**Work to be completed**
In the material below, list every line carrying the string "chloride".

**Given entries**
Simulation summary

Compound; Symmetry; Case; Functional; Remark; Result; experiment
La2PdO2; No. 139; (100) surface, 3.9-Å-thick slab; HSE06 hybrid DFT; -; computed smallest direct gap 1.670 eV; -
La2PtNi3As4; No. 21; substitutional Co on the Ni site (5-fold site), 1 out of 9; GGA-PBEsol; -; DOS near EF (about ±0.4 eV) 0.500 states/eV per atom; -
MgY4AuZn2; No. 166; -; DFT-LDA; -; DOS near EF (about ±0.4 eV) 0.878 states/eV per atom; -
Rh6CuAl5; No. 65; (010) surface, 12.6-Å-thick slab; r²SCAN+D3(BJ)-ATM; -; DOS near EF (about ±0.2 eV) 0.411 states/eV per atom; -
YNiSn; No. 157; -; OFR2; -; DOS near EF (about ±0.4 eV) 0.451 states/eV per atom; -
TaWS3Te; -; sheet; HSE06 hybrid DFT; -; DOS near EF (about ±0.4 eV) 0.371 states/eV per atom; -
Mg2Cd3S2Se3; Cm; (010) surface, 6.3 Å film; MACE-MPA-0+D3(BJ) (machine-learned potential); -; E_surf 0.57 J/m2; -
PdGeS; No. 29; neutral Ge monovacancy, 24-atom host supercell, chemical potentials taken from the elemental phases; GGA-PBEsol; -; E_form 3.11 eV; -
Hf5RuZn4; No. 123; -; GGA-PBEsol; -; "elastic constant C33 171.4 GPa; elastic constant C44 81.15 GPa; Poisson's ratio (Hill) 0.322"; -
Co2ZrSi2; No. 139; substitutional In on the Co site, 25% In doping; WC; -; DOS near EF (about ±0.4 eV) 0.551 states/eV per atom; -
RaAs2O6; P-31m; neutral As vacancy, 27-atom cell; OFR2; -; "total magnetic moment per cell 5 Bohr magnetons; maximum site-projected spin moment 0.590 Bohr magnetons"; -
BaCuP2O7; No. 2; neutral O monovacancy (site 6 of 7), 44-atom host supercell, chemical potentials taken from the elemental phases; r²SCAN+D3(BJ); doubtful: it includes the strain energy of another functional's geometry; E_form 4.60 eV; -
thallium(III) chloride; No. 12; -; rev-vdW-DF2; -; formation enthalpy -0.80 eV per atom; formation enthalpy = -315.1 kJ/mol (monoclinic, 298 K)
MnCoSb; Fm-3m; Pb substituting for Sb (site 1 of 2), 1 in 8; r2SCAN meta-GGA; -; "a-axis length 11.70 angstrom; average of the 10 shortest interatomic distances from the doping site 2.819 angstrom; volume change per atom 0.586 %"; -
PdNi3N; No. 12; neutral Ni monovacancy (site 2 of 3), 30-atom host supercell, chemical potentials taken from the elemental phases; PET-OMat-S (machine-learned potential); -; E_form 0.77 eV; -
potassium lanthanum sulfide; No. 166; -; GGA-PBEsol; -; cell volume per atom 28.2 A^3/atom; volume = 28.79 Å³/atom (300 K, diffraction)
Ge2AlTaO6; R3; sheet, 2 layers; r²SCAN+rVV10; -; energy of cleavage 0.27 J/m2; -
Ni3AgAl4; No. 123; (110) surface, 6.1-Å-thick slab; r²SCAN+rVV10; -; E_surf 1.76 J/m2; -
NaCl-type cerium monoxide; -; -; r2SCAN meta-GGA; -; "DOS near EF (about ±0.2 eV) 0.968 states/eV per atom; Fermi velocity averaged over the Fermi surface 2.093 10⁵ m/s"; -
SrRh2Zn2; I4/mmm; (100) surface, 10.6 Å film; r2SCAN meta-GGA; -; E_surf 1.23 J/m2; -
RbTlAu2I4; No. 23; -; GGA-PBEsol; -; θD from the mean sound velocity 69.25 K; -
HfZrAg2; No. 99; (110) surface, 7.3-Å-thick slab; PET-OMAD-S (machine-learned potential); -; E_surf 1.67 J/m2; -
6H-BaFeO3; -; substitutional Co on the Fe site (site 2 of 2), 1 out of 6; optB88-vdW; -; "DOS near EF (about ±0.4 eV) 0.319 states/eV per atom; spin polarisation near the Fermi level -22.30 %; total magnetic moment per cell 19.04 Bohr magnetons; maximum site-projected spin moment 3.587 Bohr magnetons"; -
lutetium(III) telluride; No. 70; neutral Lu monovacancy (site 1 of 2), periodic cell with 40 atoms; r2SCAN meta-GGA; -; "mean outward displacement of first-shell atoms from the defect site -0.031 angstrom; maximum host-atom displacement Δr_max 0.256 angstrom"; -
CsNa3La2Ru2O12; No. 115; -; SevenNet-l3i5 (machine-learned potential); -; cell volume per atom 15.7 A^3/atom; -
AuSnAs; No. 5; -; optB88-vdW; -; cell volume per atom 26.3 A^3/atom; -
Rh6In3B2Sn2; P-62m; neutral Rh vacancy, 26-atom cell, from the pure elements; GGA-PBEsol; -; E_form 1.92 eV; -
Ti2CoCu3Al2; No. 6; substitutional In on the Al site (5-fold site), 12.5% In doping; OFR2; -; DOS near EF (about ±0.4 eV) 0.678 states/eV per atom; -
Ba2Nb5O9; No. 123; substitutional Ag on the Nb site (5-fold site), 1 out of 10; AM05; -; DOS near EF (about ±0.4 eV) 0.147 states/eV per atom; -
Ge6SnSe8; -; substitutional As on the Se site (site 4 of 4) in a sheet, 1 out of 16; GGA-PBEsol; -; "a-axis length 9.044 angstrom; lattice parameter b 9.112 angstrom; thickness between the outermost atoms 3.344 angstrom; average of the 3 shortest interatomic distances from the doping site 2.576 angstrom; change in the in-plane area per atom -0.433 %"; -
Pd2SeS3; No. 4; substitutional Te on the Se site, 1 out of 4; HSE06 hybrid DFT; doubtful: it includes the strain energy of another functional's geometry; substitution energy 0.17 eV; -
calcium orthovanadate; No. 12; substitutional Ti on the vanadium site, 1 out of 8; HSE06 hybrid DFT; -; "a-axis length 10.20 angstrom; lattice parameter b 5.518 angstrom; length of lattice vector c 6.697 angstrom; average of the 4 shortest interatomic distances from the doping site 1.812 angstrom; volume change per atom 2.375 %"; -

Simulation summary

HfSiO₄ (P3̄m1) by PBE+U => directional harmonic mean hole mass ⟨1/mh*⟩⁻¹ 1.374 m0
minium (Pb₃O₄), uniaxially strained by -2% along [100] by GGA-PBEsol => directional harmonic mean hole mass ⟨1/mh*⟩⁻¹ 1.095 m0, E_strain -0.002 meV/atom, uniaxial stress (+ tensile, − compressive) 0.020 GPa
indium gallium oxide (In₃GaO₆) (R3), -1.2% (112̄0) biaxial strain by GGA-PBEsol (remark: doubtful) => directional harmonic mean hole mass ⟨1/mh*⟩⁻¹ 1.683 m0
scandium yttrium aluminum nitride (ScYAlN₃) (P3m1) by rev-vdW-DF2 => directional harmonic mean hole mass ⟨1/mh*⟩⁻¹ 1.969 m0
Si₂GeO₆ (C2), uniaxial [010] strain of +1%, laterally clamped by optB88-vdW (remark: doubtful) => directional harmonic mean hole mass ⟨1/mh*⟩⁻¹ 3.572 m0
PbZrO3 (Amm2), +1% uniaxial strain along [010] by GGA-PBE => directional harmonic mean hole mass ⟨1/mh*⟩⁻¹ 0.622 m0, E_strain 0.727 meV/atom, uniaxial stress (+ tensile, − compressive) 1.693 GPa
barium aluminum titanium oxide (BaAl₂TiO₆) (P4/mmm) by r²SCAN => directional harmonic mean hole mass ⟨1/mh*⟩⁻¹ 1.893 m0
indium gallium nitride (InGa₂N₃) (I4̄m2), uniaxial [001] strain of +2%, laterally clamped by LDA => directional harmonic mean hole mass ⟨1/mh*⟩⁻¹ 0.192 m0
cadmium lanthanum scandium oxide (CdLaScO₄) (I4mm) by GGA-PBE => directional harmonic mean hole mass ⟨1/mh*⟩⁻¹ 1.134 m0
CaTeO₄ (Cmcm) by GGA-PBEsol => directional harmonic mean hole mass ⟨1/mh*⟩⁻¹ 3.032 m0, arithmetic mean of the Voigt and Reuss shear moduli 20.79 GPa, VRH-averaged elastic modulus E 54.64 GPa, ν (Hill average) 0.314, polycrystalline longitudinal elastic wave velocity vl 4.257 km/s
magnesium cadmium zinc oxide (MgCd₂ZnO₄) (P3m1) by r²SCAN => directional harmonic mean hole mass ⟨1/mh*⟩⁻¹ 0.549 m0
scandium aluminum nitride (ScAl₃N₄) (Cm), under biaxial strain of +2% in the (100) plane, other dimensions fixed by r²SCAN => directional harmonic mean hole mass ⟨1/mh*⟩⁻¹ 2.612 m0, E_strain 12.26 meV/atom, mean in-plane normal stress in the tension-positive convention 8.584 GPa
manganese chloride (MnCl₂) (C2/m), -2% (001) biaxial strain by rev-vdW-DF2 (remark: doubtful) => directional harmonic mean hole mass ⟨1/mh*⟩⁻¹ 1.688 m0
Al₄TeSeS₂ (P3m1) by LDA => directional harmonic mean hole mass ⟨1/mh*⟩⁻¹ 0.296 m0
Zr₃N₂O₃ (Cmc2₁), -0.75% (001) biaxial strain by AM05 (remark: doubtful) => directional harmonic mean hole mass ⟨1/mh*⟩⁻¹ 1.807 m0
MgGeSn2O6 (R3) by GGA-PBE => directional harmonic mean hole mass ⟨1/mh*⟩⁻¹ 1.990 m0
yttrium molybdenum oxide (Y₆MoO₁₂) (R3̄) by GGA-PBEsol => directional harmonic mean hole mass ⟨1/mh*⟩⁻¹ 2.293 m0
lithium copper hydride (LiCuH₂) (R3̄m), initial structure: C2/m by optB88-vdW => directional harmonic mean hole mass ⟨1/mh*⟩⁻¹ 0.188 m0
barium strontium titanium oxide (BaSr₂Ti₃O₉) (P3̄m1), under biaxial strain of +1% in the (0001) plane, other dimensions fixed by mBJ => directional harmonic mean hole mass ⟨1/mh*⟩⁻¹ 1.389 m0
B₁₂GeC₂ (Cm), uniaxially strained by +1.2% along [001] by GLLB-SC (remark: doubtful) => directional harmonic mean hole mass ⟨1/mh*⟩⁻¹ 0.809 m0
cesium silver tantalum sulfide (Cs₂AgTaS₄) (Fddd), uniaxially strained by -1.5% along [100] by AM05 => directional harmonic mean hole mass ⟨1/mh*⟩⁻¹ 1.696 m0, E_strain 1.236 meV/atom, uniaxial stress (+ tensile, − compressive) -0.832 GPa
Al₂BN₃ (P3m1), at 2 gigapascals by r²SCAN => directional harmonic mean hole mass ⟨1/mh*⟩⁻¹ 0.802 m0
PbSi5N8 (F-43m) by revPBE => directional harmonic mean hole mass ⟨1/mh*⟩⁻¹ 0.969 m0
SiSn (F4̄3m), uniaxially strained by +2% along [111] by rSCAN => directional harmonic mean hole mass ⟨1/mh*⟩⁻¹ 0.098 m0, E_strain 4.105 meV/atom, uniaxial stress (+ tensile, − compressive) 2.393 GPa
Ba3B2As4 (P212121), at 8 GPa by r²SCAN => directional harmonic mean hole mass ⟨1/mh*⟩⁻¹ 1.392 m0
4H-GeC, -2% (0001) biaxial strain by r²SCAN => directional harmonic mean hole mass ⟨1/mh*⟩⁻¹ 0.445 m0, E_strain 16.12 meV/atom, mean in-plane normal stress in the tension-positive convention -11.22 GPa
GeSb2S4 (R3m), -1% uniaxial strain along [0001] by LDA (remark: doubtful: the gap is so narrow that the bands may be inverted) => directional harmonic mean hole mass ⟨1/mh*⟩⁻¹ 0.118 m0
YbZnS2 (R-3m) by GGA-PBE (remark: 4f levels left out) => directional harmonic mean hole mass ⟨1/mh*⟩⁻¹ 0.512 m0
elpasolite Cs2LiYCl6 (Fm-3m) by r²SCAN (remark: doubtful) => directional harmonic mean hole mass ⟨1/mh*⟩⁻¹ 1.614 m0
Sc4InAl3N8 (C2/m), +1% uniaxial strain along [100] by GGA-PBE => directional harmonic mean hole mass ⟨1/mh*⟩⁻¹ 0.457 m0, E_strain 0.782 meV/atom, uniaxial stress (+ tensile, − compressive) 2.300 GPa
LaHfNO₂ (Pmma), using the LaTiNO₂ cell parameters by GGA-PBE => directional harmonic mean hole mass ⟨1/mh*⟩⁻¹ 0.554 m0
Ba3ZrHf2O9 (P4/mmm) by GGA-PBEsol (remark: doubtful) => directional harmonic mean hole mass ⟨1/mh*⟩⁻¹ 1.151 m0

**Solution**
thallium(III) chloride; No. 12; -; rev-vdW-DF2; -; formation enthalpy -0.80 eV per atom; formation enthalpy = -315.1 kJ/mol (monoclinic, 298 K)
manganese chloride (MnCl₂) (C2/m), -2% (001) biaxial strain by rev-vdW-DF2 (remark: doubtful) => directional harmonic mean hole mass ⟨1/mh*⟩⁻¹ 1.688 m0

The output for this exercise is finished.